• _Problem to solve_:
Each line below should be written out again exactly.

(Collected data entries)
______________________________

Simulation summary

We ran Boltzmann equation in r2SCAN on YMoO3 (Pnma) (remark: without scattering by spins) and found that its ratio of largest to smallest principal lattice thermal conductivity at 300 K from the phonon Boltzmann equation at the r²SCAN level is 1.24, its r2SCAN BTE phonon thermal conductivity κ_ph in the direction of poorest heat conduction at 300 K is 2.63 W/m·K, its r2SCAN BTE lattice thermal conductivity at 300 K, averaged over x, y and z is 2.86 W/m·K and its r2SCAN orientationally averaged lattice thermal conductivity κ_lat for 20 nm grains at 300 K is 1.98 W/m·K.

We ran Boltzmann equation in r2SCAN on Cu4MnS4 (I-42m) (remark: without scattering by electrons or spins; metallic, and in good metals electrons carry most of the heat; the lattice part leaves out scattering by electrons, so may be too high) and found that its ratio of largest to smallest principal lattice thermal conductivity at 300 K from the phonon Boltzmann equation at the r²SCAN level is 1.10, its r2SCAN BTE phonon thermal conductivity κ_ph in the direction of poorest heat conduction at 300 K is 5.18 W/m·K and its r2SCAN BTE lattice thermal conductivity at 300 K, averaged over x, y and z is 5.52 W/m·K.

When pyrite-type PbO2 (Pa-3) is calculated with Boltzmann equation in r2SCAN (remark: without scattering by electrons), the ratio of largest to smallest principal lattice thermal conductivity at 300 K from the phonon Boltzmann equation at the r²SCAN level is 1.00, the r2SCAN BTE phonon thermal conductivity κ_ph in the direction of poorest heat conduction at 300 K is 4.78 W/m·K and the average κ_L (r2SCAN, 300 K) is 4.8 W/m·K.

When Cd3MnTe4 (Pmm2) is calculated with Boltzmann equation in r2SCAN (remark: without scattering by spins), the ratio of largest to smallest principal lattice thermal conductivity at 300 K from the phonon Boltzmann equation at the r²SCAN level is 1.13, the r2SCAN BTE phonon thermal conductivity κ_ph in the direction of poorest heat conduction at 300 K is 4.56 W/m·K, the r2SCAN BTE lattice thermal conductivity at 300 K, averaged over x, y and z is 4.80 W/m·K and the r2SCAN orientationally averaged lattice thermal conductivity κ_lat for 50 nm grains at 300 K is 1.6 W/m·K.

When Y2MnS4 (Cmc2_1) is calculated with Boltzmann equation in r2SCAN (remark: without scattering by spins), the ratio of largest to smallest principal lattice thermal conductivity at 300 K from the phonon Boltzmann equation at the r²SCAN level is 1.71, the r2SCAN BTE phonon thermal conductivity κ_ph in the direction of poorest heat conduction at 300 K is 1.60 W/m·K and the average κ_L (r2SCAN, 300 K) is 2.06 W/m·K.

When BeTe (F-43m) is calculated with Boltzmann equation in r2SCAN, the ratio of largest to smallest principal lattice thermal conductivity at 300 K from the phonon Boltzmann equation at the r²SCAN level is 1.00, the r2SCAN BTE phonon thermal conductivity κ_ph in the direction of poorest heat conduction at 300 K is 77.79 W/m·K, the mode-averaged phonon linewidth normalized by frequency at 300 K with the r2SCAN meta-GGA is 0.2 % and the r2SCAN BTE lattice thermal conductivity at 300 K, averaged over x, y and z is 77.79 W/m·K.

We ran Boltzmann equation in r2SCAN on Pd2InO4 (I4_1/a) (remark: without scattering by electrons; metallic, and in good metals electrons carry most of the heat; the lattice part leaves out scattering by electrons, so may be too high) and found that its ratio of largest to smallest principal lattice thermal conductivity at 300 K from the phonon Boltzmann equation at the r²SCAN level is 1.56, its r2SCAN BTE phonon thermal conductivity κ_ph in the direction of poorest heat conduction at 300 K is 4.82 W/m·K, its r2SCAN BTE lattice thermal conductivity at 300 K, averaged over x, y and z is 6.60 W/m·K and its r2SCAN orientationally averaged lattice thermal conductivity κ_lat for 20 nm grains at 300 K is 3.22 W/m·K.

We ran Boltzmann equation in r2SCAN on Mg14CdZnO16 (P4/mmm) and found that its ratio of largest to smallest principal lattice thermal conductivity at 300 K from the phonon Boltzmann equation at the r²SCAN level is 1.02, its r2SCAN BTE phonon thermal conductivity κ_ph in the direction of poorest heat conduction at 300 K is 15.60 W/m·K, its mean relative phonon linewidth at 300 K (BTE, r2SCAN) is 1.29 % and its r2SCAN BTE lattice thermal conductivity at 300 K, averaged over x, y and z is 15.72 W/m·K.

We ran Boltzmann equation in r2SCAN on iseite (Mn2Mo3O8) (remark: without scattering by spins) and found that its ratio of largest to smallest principal lattice thermal conductivity at 300 K from the phonon Boltzmann equation at the r²SCAN level is 1.94, its r2SCAN BTE phonon thermal conductivity κ_ph in the direction of poorest heat conduction at 300 K is 6.35 W/m·K and its average κ_L (r2SCAN, 300 K) is 10.33 W/m·K.

We ran Boltzmann equation in r2SCAN on LaMnSbO (P4/nmm) (remark: without scattering by spins) and found that its ratio of largest to smallest principal lattice thermal conductivity at 300 K from the phonon Boltzmann equation at the r²SCAN level is 2.12, its r2SCAN BTE phonon thermal conductivity κ_ph in the direction of poorest heat conduction at 300 K is 3.52 W/m·K and its r2SCAN BTE lattice thermal conductivity at 300 K, averaged over x, y and z is 6.15 W/m·K.

We ran Boltzmann equation in r2SCAN+rVV10 on ordered Mg0.5Zn0.5S (P-4m2) and found that its ratio of largest to smallest principal lattice thermal conductivity at 300 K from the phonon Boltzmann equation at the r²SCAN level is 1.24, its r2SCAN BTE phonon thermal conductivity κ_ph in the direction of poorest heat conduction at 300 K is 15.45 W/m·K, its average frequency-normalised phonon broadening at 300 K from r2SCAN including dispersion interactions is 1.0 % and its r2SCAN BTE lattice thermal conductivity at 300 K, averaged over x, y and z is 17.94 W/m·K.

Experimentally, CdSnAs2 (I-42d) has a thermal conductivity of 4 W/(m K) (chalcopyrite, 300 K). When chalcopyrite CdSnAs2 is calculated with Boltzmann equation in r2SCAN+rVV10 (remark: without scattering by electrons), the ratio of largest to smallest principal lattice thermal conductivity at 300 K from the phonon Boltzmann equation at the r²SCAN level is 1.01, the r2SCAN BTE phonon thermal conductivity κ_ph in the direction of poorest heat conduction at 300 K is 8.06 W/m·K and the r2SCAN BTE lattice thermal conductivity at 300 K, averaged over x, y and z is 8.11 W/m·K.

We ran Boltzmann equation in r2SCAN+rVV10 on In4BiP3 (Amm2) (remark: without scattering by electrons; metallic, and in good metals electrons carry most of the heat; the lattice part leaves out scattering by electrons, so may be too high) and found that its ratio of largest to smallest principal lattice thermal conductivity at 300 K from the phonon Boltzmann equation at the r²SCAN level is 1.38, its r2SCAN BTE phonon thermal conductivity κ_ph in the direction of poorest heat conduction at 300 K is 6.04 W/m·K and its isotropically averaged lattice contribution to the thermal conductivity at 300 K (vdW-corrected r2SCAN) is 6.85 W/m·K.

______________________________

• _Answer section_:
Simulation summary

We ran Boltzmann equation in r2SCAN on YMoO3 (Pnma) (remark: without scattering by spins) and found that its ratio of largest to smallest principal lattice thermal conductivity at 300 K from the phonon Boltzmann equation at the r²SCAN level is 1.24, its r2SCAN BTE phonon thermal conductivity κ_ph in the direction of poorest heat conduction at 300 K is 2.63 W/m·K, its r2SCAN BTE lattice thermal conductivity at 300 K, averaged over x, y and z is 2.86 W/m·K and its r2SCAN orientationally averaged lattice thermal conductivity κ_lat for 20 nm grains at 300 K is 1.98 W/m·K.

We ran Boltzmann equation in r2SCAN on Cu4MnS4 (I-42m) (remark: without scattering by electrons or spins; metallic, and in good metals electrons carry most of the heat; the lattice part leaves out scattering by electrons, so may be too high) and found that its ratio of largest to smallest principal lattice thermal conductivity at 300 K from the phonon Boltzmann equation at the r²SCAN level is 1.10, its r2SCAN BTE phonon thermal conductivity κ_ph in the direction of poorest heat conduction at 300 K is 5.18 W/m·K and its r2SCAN BTE lattice thermal conductivity at 300 K, averaged over x, y and z is 5.52 W/m·K.

When pyrite-type PbO2 (Pa-3) is calculated with Boltzmann equation in r2SCAN (remark: without scattering by electrons), the ratio of largest to smallest principal lattice thermal conductivity at 300 K from the phonon Boltzmann equation at the r²SCAN level is 1.00, the r2SCAN BTE phonon thermal conductivity κ_ph in the direction of poorest heat conduction at 300 K is 4.78 W/m·K and the average κ_L (r2SCAN, 300 K) is 4.8 W/m·K.

When Cd3MnTe4 (Pmm2) is calculated with Boltzmann equation in r2SCAN (remark: without scattering by spins), the ratio of largest to smallest principal lattice thermal conductivity at 300 K from the phonon Boltzmann equation at the r²SCAN level is 1.13, the r2SCAN BTE phonon thermal conductivity κ_ph in the direction of poorest heat conduction at 300 K is 4.56 W/m·K, the r2SCAN BTE lattice thermal conductivity at 300 K, averaged over x, y and z is 4.80 W/m·K and the r2SCAN orientationally averaged lattice thermal conductivity κ_lat for 50 nm grains at 300 K is 1.6 W/m·K.

When Y2MnS4 (Cmc2_1) is calculated with Boltzmann equation in r2SCAN (remark: without scattering by spins), the ratio of largest to smallest principal lattice thermal conductivity at 300 K from the phonon Boltzmann equation at the r²SCAN level is 1.71, the r2SCAN BTE phonon thermal conductivity κ_ph in the direction of poorest heat conduction at 300 K is 1.60 W/m·K and the average κ_L (r2SCAN, 300 K) is 2.06 W/m·K.

When BeTe (F-43m) is calculated with Boltzmann equation in r2SCAN, the ratio of largest to smallest principal lattice thermal conductivity at 300 K from the phonon Boltzmann equation at the r²SCAN level is 1.00, the r2SCAN BTE phonon thermal conductivity κ_ph in the direction of poorest heat conduction at 300 K is 77.79 W/m·K, the mode-averaged phonon linewidth normalized by frequency at 300 K with the r2SCAN meta-GGA is 0.2 % and the r2SCAN BTE lattice thermal conductivity at 300 K, averaged over x, y and z is 77.79 W/m·K.

We ran Boltzmann equation in r2SCAN on Pd2InO4 (I4_1/a) (remark: without scattering by electrons; metallic, and in good metals electrons carry most of the heat; the lattice part leaves out scattering by electrons, so may be too high) and found that its ratio of largest to smallest principal lattice thermal conductivity at 300 K from the phonon Boltzmann equation at the r²SCAN level is 1.56, its r2SCAN BTE phonon thermal conductivity κ_ph in the direction of poorest heat conduction at 300 K is 4.82 W/m·K, its r2SCAN BTE lattice thermal conductivity at 300 K, averaged over x, y and z is 6.60 W/m·K and its r2SCAN orientationally averaged lattice thermal conductivity κ_lat for 20 nm grains at 300 K is 3.22 W/m·K.

We ran Boltzmann equation in r2SCAN on Mg14CdZnO16 (P4/mmm) and found that its ratio of largest to smallest principal lattice thermal conductivity at 300 K from the phonon Boltzmann equation at the r²SCAN level is 1.02, its r2SCAN BTE phonon thermal conductivity κ_ph in the direction of poorest heat conduction at 300 K is 15.60 W/m·K, its mean relative phonon linewidth at 300 K (BTE, r2SCAN) is 1.29 % and its r2SCAN BTE lattice thermal conductivity at 300 K, averaged over x, y and z is 15.72 W/m·K.

We ran Boltzmann equation in r2SCAN on iseite (Mn2Mo3O8) (remark: without scattering by spins) and found that its ratio of largest to smallest principal lattice thermal conductivity at 300 K from the phonon Boltzmann equation at the r²SCAN level is 1.94, its r2SCAN BTE phonon thermal conductivity κ_ph in the direction of poorest heat conduction at 300 K is 6.35 W/m·K and its average κ_L (r2SCAN, 300 K) is 10.33 W/m·K.

We ran Boltzmann equation in r2SCAN on LaMnSbO (P4/nmm) (remark: without scattering by spins) and found that its ratio of largest to smallest principal lattice thermal conductivity at 300 K from the phonon Boltzmann equation at the r²SCAN level is 2.12, its r2SCAN BTE phonon thermal conductivity κ_ph in the direction of poorest heat conduction at 300 K is 3.52 W/m·K and its r2SCAN BTE lattice thermal conductivity at 300 K, averaged over x, y and z is 6.15 W/m·K.

We ran Boltzmann equation in r2SCAN+rVV10 on ordered Mg0.5Zn0.5S (P-4m2) and found that its ratio of largest to smallest principal lattice thermal conductivity at 300 K from the phonon Boltzmann equation at the r²SCAN level is 1.24, its r2SCAN BTE phonon thermal conductivity κ_ph in the direction of poorest heat conduction at 300 K is 15.45 W/m·K, its average frequency-normalised phonon broadening at 300 K from r2SCAN including dispersion interactions is 1.0 % and its r2SCAN BTE lattice thermal conductivity at 300 K, averaged over x, y and z is 17.94 W/m·K.

Experimentally, CdSnAs2 (I-42d) has a thermal conductivity of 4 W/(m K) (chalcopyrite, 300 K). When chalcopyrite CdSnAs2 is calculated with Boltzmann equation in r2SCAN+rVV10 (remark: without scattering by electrons), the ratio of largest to smallest principal lattice thermal conductivity at 300 K from the phonon Boltzmann equation at the r²SCAN level is 1.01, the r2SCAN BTE phonon thermal conductivity κ_ph in the direction of poorest heat conduction at 300 K is 8.06 W/m·K and the r2SCAN BTE lattice thermal conductivity at 300 K, averaged over x, y and z is 8.11 W/m·K.

We ran Boltzmann equation in r2SCAN+rVV10 on In4BiP3 (Amm2) (remark: without scattering by electrons; metallic, and in good metals electrons carry most of the heat; the lattice part leaves out scattering by electrons, so may be too high) and found that its ratio of largest to smallest principal lattice thermal conductivity at 300 K from the phonon Boltzmann equation at the r²SCAN level is 1.38, its r2SCAN BTE phonon thermal conductivity κ_ph in the direction of poorest heat conduction at 300 K is 6.04 W/m·K and its isotropically averaged lattice contribution to the thermal conductivity at 300 K (vdW-corrected r2SCAN) is 6.85 W/m·K.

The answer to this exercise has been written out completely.